Posts Tagged ‘divisors’

The Egg Dozens

Monday, January 22nd, 2018

Mr. Jones, the math teacher, was told by his wife Molly to go to farmer Elmer Sudd’s grocery store to buy some eggs as she wanted to bake a cake for their son Seymour’s birthday.

Mr. Jones puttered out of the house in his loafers and headed for Elmer Sudd’s store by the farm.

“Mr. Sudd, do you have some eggs for sale,” inquired Mr. Jones politely, adjusting his thick-lensed glasses on his bulky nose.

“Mr. Jones, you flunked my son Homer in math. That’s why he didn’t graduate from high school this year,” growled farmer Sudd, fixing Mr. Jones with beady eyes.

Mr. Jones shuffled uncomfortably in front of the shop counter and began polishing his glasses with great concentration, checking the level of polish against the ceiling light every now and then.

“Yes, well… that was very unfortunate,” stammered Mr. Jones, “but your son Homer got all the problems wrong on the final exam, and spilled ink on my shirt – so I had no choice,” he apologized.

“But, please, do you have any eggs for sale?” repeated Mr. Jones. “My wife will be very angry if I show up without any eggs for the cake which she is baking for my son Seymour’s birthday,” appealed Mr. Jones.

“Is that so, Mr. Jones. I do have some eggs and you can have them if you can solve a problem I read in Reader’s Digest that should be simple for a math teacher,” said farmer Sudd with malicious grin.

“Very well, what’s this problem?” inquired Mr. Jones timidly.

“The product of the eight divisors of the number of eggs I have is 331776,” said farmer Sudd with a smile twisted halfway to his ear.

“If you can tell me how many dozen eggs I have, I will sell them to you for a premium price, Mr. Jones, so you can make your wife happy.”

Mr. Jones stopped polishing his glasses, pulled out a Casio calculator and tapped the keys ten times, after which he announced the correct dozen of eggs to farmer Sudd.

“Hmmm… Homer, get ready, I’m sending you to summer school to learn math,” announced farmer Sudd to Homer skulking in a corner.

Can you work out how many dozen eggs farmer Sudd had?

The Economics Problem

Saturday, November 19th, 2016

In the late afternoon of a sunny day, Jack sat under a spreading, umbrella-like tree on a campus hill studying his economics textbook and pondering on a problem assigned to him. Jack scratched his head and began to yawn and gaze into the distance.

Then, Jill walked barefoot up the hill on the verdant grass. “You look puzzled, Jack. What’s up,” she said with a big dimpled smile.

“I can’t figure out this economics problem professor Thrombastus von Vogelkopf assigned me,” Jack wailed.

“Tell me about it,” offered Jill and sat down, pulling up the legs of her tight jeans to get comfortable.
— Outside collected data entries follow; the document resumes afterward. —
Estimates, from a fitted model

# ML-estimated band gap [eV]; ML-estimated low-frequency dielectric constant; ML-estimated shear modulus [GPa]; ML-estimated volume per atom [Å³]; ML-estimated melting point [K]
ZnYbRbS3: 2.59 10 18.9 24.7 1500
As4Ga4HgS: 1.12 15 36.7 23.0 1200
GaKZr2O6: 4.87 20 69 13.57 2000
Zn0.55Cd0.45MoO4: 3.61 9 27.9 13.93 1300
AlFeLu2O6: 2.47 20 95 10.75 2000
V2TiBa4Se11: 0.54 19 16.6 26.8 1400
Sr2NiMo0.9Nb0.1O6: 2.12 19 62 12.15 2000
InHg3Se2Br6: 2.52 15 7.9 31.0 610
ZnLiSeS4: 2.30 10 15.9 21.2 720
InSmBa2S5: 2.85 16 26.1 26.8 1600
CsPbBr1.6Cl1.4: 2.56 25 8.0 37.0 790
Sn0.2Pb0.8AgAsS3: 1.82 27 13.8 23.2 800
DyTl3S6: 1.50 24 15.1 25.6 960
Ag0.564Mn0.81O6Os1.17Sr0.376: 1.20 10 26.5 13.96 1000
Au2PtF12 [P-4m2]: 2.03 4.4 12.3 13.76 520
GdTb2Cs3Te6: 2.15 12 15.5 39.5 1600
InK2Fe4O3: 0.98 14 31.4 16.14 1200
K2.4Li0.6Sb: 1.20 11 8.0 37.2 940
MnPS: 1.04 20 73 15.31 1300
Cs3Sb1.48Bi0.52I9: 1.88 14 6.7 46.3 880
HoI2.85F0.15: 3.43 7.4 8.9 40.5 1100
SnMn2HfO7: 1.77 20 79 11.31 1800
MgHfN2: 2.58 37 154 11.11 2800
NaBr0.06Cl0.94: 8.08 5.8 14.1 22.8 1000
Sr3Si2Ge6N4O13: 4.56 9 51 13.56 1600
K0.9Cs0.1SnAsS5 [Pbam]: 2.13 13 11.4 26.4 800
AgRb2IBr2: 3.35 6.7 6.8 37.2 730
Sm1.8Ce0.2S3: 2.00 20 37.0 23.0 1900
Na2MgGe0.13Si0.87O4: 5.61 6.9 36.4 12.64 1600
Sb0.4Nb0.6PO4: 2.79 17 29.9 14.58 1100
SmSBr [P4/nmm]: 3.07 13 18.1 27.7 1500
Sb3I0.94Cl0.06O4: 2.59 18 18.2 20.3 950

{"formula": "Si3GeS4", "sg": "P-43n", "xc": "ML-DFT-r2SCAN", "hydrostatic bulk modulus [GPa]": 30}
# Values estimated by a neural network for real and hypothetical materials

Nb2PdAl3 in P4/mmm | ML-rev-vdW-DF2 | formation energy from the elements: -0.51 eV per atom
In<sub>2</sub>W<sub>2</sub>O<sub>9</sub> in Pbam | ML-r²SCAN+U | formation energy from the elements: -2.07 eV per atom
CsKMgF<sub>4</sub> in I4mm | ML-r2SCAN | formation energy from the elements: -3.35 eV per atom
Ba12Fe5Ga in P-62c | ML-r²SCAN+rVV10 | formation energy from the elements: 0.14 eV per atom
Y2AgIn3Zn4 in P-4m2 | ML-r2SCAN | formation energy from the elements: -0.33 eV per atom
Hf<sub>4</sub>BCS<sub>2</sub> in P2/m | ML-r2SCAN | formation energy from the elements: -1.35 eV per atom
Ba3CaSb2O9 in P21/c | ML-r2SCAN | formation energy from the elements: -2.61 eV per atom
MgCoS2 in P21/m | ML-rev-vdW-DF2 | formation energy from the elements: -0.87 eV per atom
Ca<sub>2</sub>Mg<sub>5</sub>F<sub>3</sub> in P-4m2 | ML-r2SCAN | formation energy from the elements: -1.76 eV per atom
Mg<sub>2</sub>In<sub>9</sub>Sn in P4/mmm | ML-r2SCAN | formation energy from the elements: -0.01 eV per atom
CaScAsS in R3m | ML-r2SCAN | formation energy from the elements: -1.94 eV per atom
C<sub>9</sub>H<sub>4</sub>BrPS<sub>3</sub> in C2/c | ML-r²SCAN+rVV10 | formation energy from the elements: 0.09 eV per atom
RbYTe<sub>4</sub> in P4/nbm | ML-r²SCAN+rVV10 | formation energy from the elements: -1.11 eV per atom
vanadium monoselenide in Imm2 | ML-r2SCAN | formation energy from the elements: -0.93 eV per atom
Y<sub>2</sub>Fe<sub>3</sub>Zn in P4/mmm | ML-r2SCAN | formation energy from the elements: 0.07 eV per atom
Na<sub>6</sub>InAg<sub>2</sub>SbS<sub>8</sub> in P-1 | ML-HSE06+D3 | formation energy from the elements: -0.84 eV per atom
GaSbSeS<sub>2</sub> in Cmc2<sub>1</sub> | ML-r2SCAN | formation energy from the elements: -0.52 eV per atom
K2P3SbO11 in P1 | ML-r2SCAN | formation energy from the elements: -2.26 eV per atom
Tl<sub>2</sub>SeOF<sub>4</sub> in Cmcm | ML-r²SCAN+rVV10 | formation energy from the elements: -1.75 eV per atom
Mg<sub>3</sub>Ca<sub>2</sub>Pt in P4/mmm | ML-r2SCAN | formation energy from the elements: -0.40 eV per atom
Sr<sub>7</sub>LaAg<sub>4</sub>Sb<sub>16</sub>Ru<sub>12</sub> in P-4m2 | ML-r2SCAN | formation energy from the elements: -0.51 eV per atom
NiRhIr2 in Pmm2 | ML-r2SCAN | formation energy from the elements: 0.01 eV per atom
C<sub>20</sub>H<sub>24</sub>F<sub>6</sub>Ca<sub>2</sub> in P-1 | ML-r²SCAN+rVV10 | formation energy from the elements: -0.56 eV per atom
Cr<sub>4</sub>AlGeC<sub>2</sub> in Ima2 | ML-r2SCAN | formation energy from the elements: -0.06 eV per atom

| Crystal | Symmetry | System | Functional | Remark | Trap level E_t − E_v (+1/0) [eV] |
|---|---|---|---|---|---|
| Ca2In2Te3 | R-3m | Sn on In's site | ML-DFT-HSE06 | further charges may be stable | 0.35 |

Estimates from a network trained on simulations for real and hypothetical materials (not simulated directly).

* Mg3Zn17Ag3Au13 (space group P3m1): ML-r²SCAN K_0 108 GPa
* Co2Si9Ge (space group P-4m2): ML-r²SCAN K_0 124 GPa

Surrogate-model predictions for materials that may not exist (not first-principles results)

- In$_{0.3125}$Ga$_{0.6875}$As$_{0.75}$P$_{0.25}$/Al$_{0.75}$In$_{0.25}$As grown on In$_{0.875}$Al$_{0.125}$As(001): ML-HSE06 + spin-orbit coupling (remark: this method failed a lab check) conduction band discontinuity ΔE$_{c}$ (positive if higher in In$_{0.25}$Al$_{0.75}$As) 0.71 eV
- InSc$_{3}$O in Imma: ML-DFT-r2SCAN ħω_p 2.31 eV
- Ca3Ta2O8 in I41/a: ML-DFT-r2SCAN elastic shear modulus 54 GPa
- Sr$_{2}$SiC$_{2}$ in P6$_{3}$cm, (11$\bar{2}$0)-oriented surface: ML-DFT-r2SCAN ionization potential (IP) 2.07 eV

Estimates, from a fitted model

For each compound: ML-estimated energy of formation [eV/atom]; ML-estimated elastic modulus E [GPa]; ML-estimated volume modulus [GPa]; ML-estimated Debye characteristic temperature [K]; ML-estimated hardness [GPa]
Cs3Bi2I6F3: -1.53 19 15 120 0.67
Fe$_{2.94}$Sc$_{0.06}$O$_{1.098}$: -0.67 130 140 350 6.2
Au$_5$Fe$_2$F$_{21}$: -1.47 34 23 190 2.2
Bi$_2$S$_{2.75}$Se$_{0.25}$I$_{0.006}$: -0.32 48 37 190 1.2
IF$_3$ (iodine(III) fluoride) [#36]: -1.32 23 14 170 1.6
Bi3PO6 [C2]: -1.67 79 67 250 3.7
Na$_6$Cl$_4$O$_2$: -1.80 36 27 300 0.9
Ag3Ga4: -0.03 64 77 220 2.7
BiTe$_2$: -0.11 44 34 160 0.9
Al$_4$Ca$_3$N$_6$O$_{24}$: -1.62 74 57 460 2.6
Zn$_2$CrO$_5$: -1.72 74 64 370 4.3
Sr$_3$N$_2$ (tristrontium dinitride): -0.70 69 61 290 3.4
TiAlPt2: -0.91 130 200 240 5.1
Sn$_3$CuMg$_2$F$_{18}$: -2.85 64 32 350 3.6
CuRuO$_3$: -0.99 170 200 430 10
TiCl$_5$: -1.56 12 7.7 160 0.9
monoclinic K<sub>2</sub>S<sub>11</sub> (space group C2), K<sub>S</sub> by ML-r2SCAN with HSE06 band edges (remark: further charges may be stable) -> (+1/0) CTL above the VBM 0.76 eV
Li3BO3 (space group P21/c), Be on B's site, in the growth that favours it most by ML-r2SCAN with HSE06 band edges (remark: further charges may be stable) -> formation energy (E<sub>F</sub> = E<sub>g</sub>/2) -0.21 eV
monoclinic O<sub>6</sub>S<sub>3</sub>Te (space group C2/c), (001) face by ML-r2SCAN+U -> E<sub>vac</sub> − E<sub>VBM</sub> 7.06 eV
S solute in Ni at 850 K by ML-r2SCAN -> free energy change per solute atom on segregation from the bulk to grain boundaries -1.20 eV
Approximate values from a learned model for possibly hypothetical materials

compound	symmetry	functional	optical absorption per unit volume of a small spherical particle in water between 400 and 700 nm [μm²/μm³]
Sc2MgAu4Sn	R-3m	ML-r²SCAN	20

Ti5PdAu2 (No. 55) by ML-r²SCAN → Drude plasma frequency 2.71 eV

# Approximate values from a learned model for real and hypothetical materials

Within ML-DFT-r2SCAN, the Mg-Pd compound Mg5Pd3 (space group I4/mcm) is found to have a bulk modulus of 77 GPa.
Within ML-DFT-r2SCAN, LaSi3Pd3Au3 (space group P-6m2) is found to have a bulk modulus of 139 GPa.
niobium palladium ruthenium nitride (NbPd7RuN17) (space group Immm) was studied in ML-DFT-r2SCAN, where its bulk modulus equals 171 GPa.
Within ML-DFT-r2SCAN, the Ta-V-Fe compound Ta2VFe3 (space group P63/mmc) is found to have a bulk modulus of 193 GPa.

Approximate values from a learned model for real and hypothetical materials (not calculations):

With ML-r²SCAN, we obtain for the (001) surface plane of AgS3Yb4 in #19 a surface energy per unit area of 0.78 J/m^2.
# Estimates from a network trained on simulations for possibly hypothetical materials (not simulated directly)

With ML-r2SCAN+rVV10 shifted to the HSE06 gap, we obtain for AcBi2K3S6 [C2/m, no. 12] a direct absorption at 589 nm of 0.0 per μm.
With ML-r2SCAN shifted to the HSE06 gap, we obtain for Be3Ca4Ge3O12Te [P-43n, no. 218] a direct absorption at 589 nm of 0.0 per μm.
With ML-r2SCAN+rVV10 shifted to the HSE06 gap, we obtain for K3Na4Ca2AgTe6 [Ibam] a direct absorption at 589 nm of 0.0 per μm.
With ML-r2SCAN+U+rVV10 shifted to the HSE06 gap, we obtain for Co2CsSbBr8 [R-3, no. 148] a direct absorption at 589 nm of 0.0 per μm.
With ML-r2SCAN+U shifted to the HSE06 gap, we obtain for K2CaVF6 [Fm-3m] a direct absorption at 589 nm of 0.0 per μm.
Calculations on MgNaKI2Br2 [P1, no. 1] with ML-r2SCAN+rVV10 shifted to the HSE06 gap yield a direct absorption at 589 nm of 0.0 per μm.
With ML-r2SCAN+U shifted to the HSE06 gap, we obtain for SrMnO4Fe [Pnma, no. 62] a direct absorption at 589 nm of 0.1 per μm.
Calculations on Cr12MgO19 [P-31m, no. 162] with ML-r2SCAN shifted to the HSE06 gap+SOC yield a direct absorption at 589 nm of 0.0 per μm.
With ML-r2SCAN shifted to the HSE06 gap, we obtain for Y5LaB4O15 [Cc, no. 9] a direct absorption at 589 nm of 0.0 per μm.
Calculations on Zr2CaF10 [C2/c, no. 15] with ML-r2SCAN shifted to the HSE06 gap yield a direct absorption at 589 nm of 0.0 per μm.
With ML-r2SCAN shifted to the HSE06 gap, we obtain for Si2OsO4 [P-1] a direct absorption at 589 nm of 0.0 per μm.
With ML-r2SCAN+rVV10 shifted to the HSE06 gap, we obtain for AuLiK2S2 [C2/m, no. 12] a direct absorption at 589 nm of 0.0 per μm.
Crystal  Symmetry  System  Functional  Specific surface energy [J m-2]
(01-18) Lu2Zn3Hg3Te3Se7 surface  R3m, rhombohedral  -  ML-r2SCAN  0.29
(2 0 1) Ca3ZrSi2O9 surface  P-1, triclinic  -  ML-r2SCAN  1.03
(1 0 1) CaRuP4 surface  I4/mcm, tetragonal  -  ML-r2SCAN  0.89
(1 0 1) CrBO3 surface  Pnma, orthorhombic  -  ML-r2SCAN  1.32
(1 1 2) BaMoO4 surface  I41/a, tetragonal  -  ML-r2SCAN  0.50
(20-21) CrPd3 surface  P63/mmc, hexagonal  -  ML-r2SCAN  1.69
(11-24) YAlSb surface  P63/mmc, hexagonal  -  ML-r2SCAN  0.59
(1 0 0) Yb2Si5N8 surface  Pmn21, orthorhombic  -  ML-r2SCAN  1.93
(0 0 1) Sc2Al2Ni3Pt14Rh35 surface  Pmm2, orthorhombic  -  ML-r2SCAN  2.12
(2 1 1) In8Se surface  I4/mmm, tetragonal  -  ML-r2SCAN  0.30
SrCoO2  C2  (10-2) surface  ML-r2SCAN  0.83
BaCaN  P-1  (001) surface  ML-r2SCAN+rVV10  0.36
(1 1 1) Ag2PbBeSe3S surface  Cm, monoclinic  -  ML-r2SCAN+rVV10  0.44
Cu4HgIn  P63mc  (21-30) surface  ML-r2SCAN  1.08
(1 1 0) In4SiS4 surface  Pa-3, cubic  -  ML-r2SCAN  0.59
(0 2 1) TbReSi surface  Cmcm, orthorhombic  -  ML-r2SCAN  1.75
Ca2RhP3  P21/c  (001) surface  ML-r2SCAN+rVV10  0.99
(0 0 1) SbAsO4 surface  P4/nmm, tetragonal  -  ML-r2SCAN+rVV10  0.18
(1 2 0) FeTc4 surface  I4/m, tetragonal  -  ML-r2SCAN  2.96
(10-10) NiIr3 surface  P63/mmc, hexagonal  -  ML-r2SCAN  2.34
(1 2 1) GaSn4Bi7TePd7 surface  Immm, orthorhombic  -  ML-r2SCAN  0.54
PbMg8Cd3S12  P1  (111) surface  ML-r2SCAN+rVV10  0.64
(1 1 0) CeMgZn2 surface  Fm-3m, cubic  -  ML-r2SCAN  1.10
(1 1 1) HfO2 surface  Pbca, orthorhombic  -  ML-r2SCAN  1.38
(2 1 1) ZnCuPd5Au surface  Pbam, orthorhombic  -  ML-r2SCAN  1.47
Ti2ReZn  Fm-3m  (110) surface  ML-r2SCAN  2.27
(1 0 2) GdGaSn2 surface  P4/mmm, tetragonal  -  ML-r2SCAN  0.64
(4 0 -3) RbEuCr2O8 surface  C2/m, monoclinic  -  ML-r2SCAN  0.29
SrNi2GeAs  I4mm  (118) surface  ML-r2SCAN  0.86
(01-12) Pd4Pt2Ag surface  R-3m, rhombohedral  -  ML-r2SCAN  1.61
(0 3 1) OsAu2 surface  Immm, orthorhombic  -  ML-r2SCAN  1.14
Ba3Ag7Ga4  Immm  (001) surface  ML-r2SCAN  0.65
# Surrogate-model predictions for possibly hypothetical materials (not simulated directly)

Formula, Space group, Case, Theory, Remark, Result
YCuO2, C2/c, "neutral O vacancy, O-rich", ML-DFT (r2SCAN), -, defect formation energy 5.15 eV
CaSi2, I41/amd, "Si migration by the vacancy mechanism, path: the easiest", ML-r2SCAN on a learned potential's paths, -, migration barrier 0.48 eV
interface between PtTa and a-HfSiO4, -, -, ML-DFT (r2SCAN), a learned potential made the glass, unrelaxed work of separation 1.65 J/m²
amorphous Pb45Al40Hf15 oxide, -, -, ML-DFT (r2SCAN), a learned potential made the glass, static dielectric constant 16.1
Li3MnAsO6, #5, -, ML-hybrid DFT (HSE06), -, predicted band gap 4.24 eV
LiIn2B3MoO11, #2, -, ML-DFT (r2SCAN), without LO-TO splitting, top optical phonon 1331 cm⁻¹
Sr2Ca3Mn2Sb2O4, P3, at 300 K, ML-r2SCAN+rVV10, -, isotopically pure lattice thermal conductivity 2.93 W/(m K)
Na3TaSe4, #114, -, ML-DFT (r2SCAN), -, electronic permittivity by r2SCAN 4.32
La2PdAgSb4, #115, (001) slab, an ML model of the study of adsorption in HSE06 (starting from r2SCAN's structures), -, adsorption energy of N by HSE06 0.36 eV
glassy La0.41Al0.42Si0.17O1.585, -, -, ML-DFT (r2SCAN), a learned potential made the glass, formation energy -3.37 eV/atom
Cs4Au2Br7Cl7, Pc, (210) surface, ML-DFT (r2SCAN), -, ionization potential 6.72 eV
interface between La3Au and a-ZrO2, -, -, ML-DFT (r2SCAN), a learned potential made the glass; this method failed a lab check, effective work function 3.57 eV
"interface of AlAs with ZnxCd1−xS (x = 0.6875), coherently strained to (001)-oriented In0.375Al0.625As", -, -, ML-HSE06+SOC, this method failed a lab check, hole barrier from the first layer into the second 0.89 eV
CuGa3P4, #121, (102) slab, ML-r2SCAN+rVV10, -, surface energy 0.95 J/m²
Ba2Si2IrOs, #1, (001) slab, an ML model of the study of adsorption in HSE06 (starting from r2SCAN's structures), -, adsorption energy of N by HSE06 -0.23 eV
Fm-3m CaF2(110) on I-43d Bi4Si3O12(100), -, -, ML-r2SCAN+rVV10 with HSE06 band edges, -, valence offset (film less substrate) -2.11 eV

“Well, in this problem there is a Maya Insecurities Corp. which sells papers it calls insecurities, and last year they had a turnover of one type of insecurity to the value of 23,887.09 dollars. This year, sales of the  insecurity rose to 43,445.89 dollars. So the professor wants me to figure out how much the insecurity concerned costs, and how many of it were sold each year,” Jack explained in frustration.

What do you think about that, Jill? Any ideas?” he moaned.

“Doesn’t the professor like you, Jack,” said Jill with a sympathetic tone. “What did you do or say to him, Jack?” she said with a knowing look.

“Well, I did kind of say that ever since the gold standard was dropped modern economic theory, practice and structure can be compared to a house of cards and a Ponzi scheme on a large scale promoted and taught by unscrupulous types with little concern for the human race, and that it would eventually lead to a big crash causing a grand depression and large-scale suffering – even another world war,” said Jack sincerely.

“I told him that incorruptible gold is the metal of the powerful Sun, imaginary values are the stock in trade of the deceptive Moon, where justice is a forgotten concept,” explained Jack. “From the look on his face, I believe he didn’t appreciate my point of view,” he said, shrugging his shoulders.

“Ok, I get the picture,” said Jill, and burst out laughing. “I am taking a class in number theory, Jack, where I have learned things that can help you with this problem. And what will you give me in exchange for this, Jack?” She briefly pursed her lips and arched an eyebrow.


Can you help Jill work out Jack’s economics problem and find the value and amount of the insecurity sold for each of these years?